- WHAT THE EXERCISE ASKS:
In the data below, find the line containing "With PBE+D3(BJ), we", then set down that line and every later line up to and including the line containing "With HSE06@PBE, we obtain for the", exactly.

(MATERIAL FOR THIS TASK)

Simulation summary

Calculations on the (110) facet of Cs3CoF6 (Fm-3m) (10.2 Å thick film) with HSE06 (remark: not the ground state; doubtful: the run may have ended in a false, metastable or unconverged electronic or spin state) yield a largest spin moment on one atom of 3.201 μB.
With HSE06@PBE, we obtain for a nanosheet of ordered GaTe0.5Se0.5 (P3m1) (layer count 3) (remark: doubtful) an ionization energy of 5.49 eV.
With PET-OMat-S (machine-learned potential), we obtain for Ti3NbN4 (I4/mmm) (remark: without LO-TO splitting) a highest zone-center phonon of 573 cm⁻¹.
With PBE+D3(BJ), we obtain for a sheet of TiSnSe4 (P2/m) (2 layers) a calculated band gap of 0.00 eV.
With HSE06@PBE, we obtain for the (0001) facet of tin dioxide (P3221) (10.6 Å thick film) an electron affinity of 5.53 eV. In experiments on SnO2 (P42/mnm), the electron affinity is 4.45 eV.
With PBE, we obtain for Mo substituting for W in WTiSi2 (P-6m2) (1 in 9) a lattice constant a of 2.963 Å, a lattice constant c of 7.888 Å, a mean distance from the doped site to its 6 nearest neighbours of 2.568 Å and a change in volume per atom of -0.016 %.
With HSE06@PBE, we obtain for a sheet of WMoO6 (Pm) (2 layers) (remark: doubtful) an ionization energy of 8.76 eV.
With PBE0, we obtain for Mn at the Cd position (Mn_Cd) in cinnabar cadmium telluride (16.7% Mn-doped) (remark: doubtful: the step to a band edge, which was taken from another method's bands, may not hold here) a calculated widest gap near the Fermi level of 1.551 eV and a calculated gap between filled and empty levels of 1.551 eV. Experimentally, undoped CdTe (cubic, F-43m) has a band gap of 1.44 eV (direct).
Within r²SCAN, tellurium(IV) oxide in Fdd2 is found to have a volume of 15.8 Å³ per atom. Measurements on TeO2 (P41212) find a volume of 14.70 Å³/atom (diffraction).
Within GGA-PBEsol, BaMg2SeS2 in Immm (+3% uniaxial strain along [001]) is found to have a volume of 23.9 Å³ per atom.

{"compound": "Mn2NbSn", "space_group": "Fm-3m", "method": "r2SCAN+rVV10", "volumetric mass density [g/cc]": 8.15, "energy above the lowest-energy combination of other phases [meV per atom]": -12, "cohesive energy (E_coh) [eV per atom]": 4.44, "electronic density of states at the Fermi level N(EF) [per eV per atom]": 0.38}
{"compound": "Ga2TeSe2", "space_group": "I41md", "method": "r2SCAN+rVV10", "volumetric mass density [g/cc]": 4.98, "energy above the lowest-energy combination of other phases [meV per atom]": -10, "cohesive energy (E_coh) [eV per atom]": 3.38}
{"compound": "CaAuSF", "space_group": "Cmme", "method": "r2SCAN", "volumetric mass density [g/cc]": 6.72, "energy above the lowest-energy combination of other phases [meV per atom]": 59, "cohesive energy (E_coh) [eV per atom]": 4.52}
{"compound": "Cr2Cu5Ga3", "space_group": "P21/m", "method": "r2SCAN", "volumetric mass density [g/cc]": 8.07, "energy above the lowest-energy combination of other phases [meV per atom]": 20, "cohesive energy (E_coh) [eV per atom]": 3.58}
{"compound": "VRu4Si3", "space_group": "Im-3m", "method": "r2SCAN", "volumetric mass density [g/cc]": 8.93, "energy above the lowest-energy combination of other phases [meV per atom]": 9, "cohesive energy (E_coh) [eV per atom]": 6.13, "electronic density of states at the Fermi level N(EF) [per eV per atom]": 0.36}
{"compound": "Al2SeF4", "space_group": "P2/m", "method": "r2SCAN+rVV10", "volumetric mass density [g/cc]": 3.33, "energy above the lowest-energy combination of other phases [meV per atom]": 45, "cohesive energy (E_coh) [eV per atom]": 5.13}
{"compound": "CuHgO2", "space_group": "P21/c", "method": "r2SCAN+rVV10", "volumetric mass density [g/cc]": 9.68, "cohesive energy (E_coh) [eV per atom]": 3.23}
{"compound": "NiPd2O3", "space_group": "Ama2", "method": "r2SCAN+U", "volumetric mass density [g/cc]": 7.39, "energy above the lowest-energy combination of other phases [meV per atom]": 45}
{"compound": "MnRh3Sb4", "space_group": "Pmc21", "method": "r2SCAN+rVV10", "volumetric mass density [g/cc]": 8.98, "energy above the lowest-energy combination of other phases [meV per atom]": 83, "cohesive energy (E_coh) [eV per atom]": 4.45, "electronic density of states at the Fermi level N(EF) [per eV per atom]": 0.42}
{"compound": "MgGe2O5", "space_group": "P-1", "system": "ISPIN = 1", "method": "r2SCAN+U", "volumetric mass density [g/cc]": 5.11}
{"compound": "In2Te3", "space_group": "C2/m", "system": "ISPIN = 1", "experiment": "In2Te3 (F-43m): density 5.8 g/cm³, cohesive energy 2.72 eV per atom (heats of formation)", "method": "r2SCAN+rVV10", "volumetric mass density [g/cc]": 5.57, "cohesive energy (E_coh) [eV per atom]": 2.94}
{"compound": "CaLaO2", "space_group": "I41/amd", "method": "r2SCAN", "volumetric mass density [g/cc]": 5.62, "energy above the lowest-energy combination of other phases [meV per atom]": 120, "cohesive energy (E_coh) [eV per atom]": 5.95, "electronic density of states at the Fermi level N(EF) [per eV per atom]": 0.31}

(End MATERIAL FOR THIS TASK)

- TASK RESULT:
With PBE+D3(BJ), we obtain for a sheet of TiSnSe4 (P2/m) (2 layers) a calculated band gap of 0.00 eV.
With HSE06@PBE, we obtain for the (0001) facet of tin dioxide (P3221) (10.6 Å thick film) an electron affinity of 5.53 eV. In experiments on SnO2 (P42/mnm), the electron affinity is 4.45 eV.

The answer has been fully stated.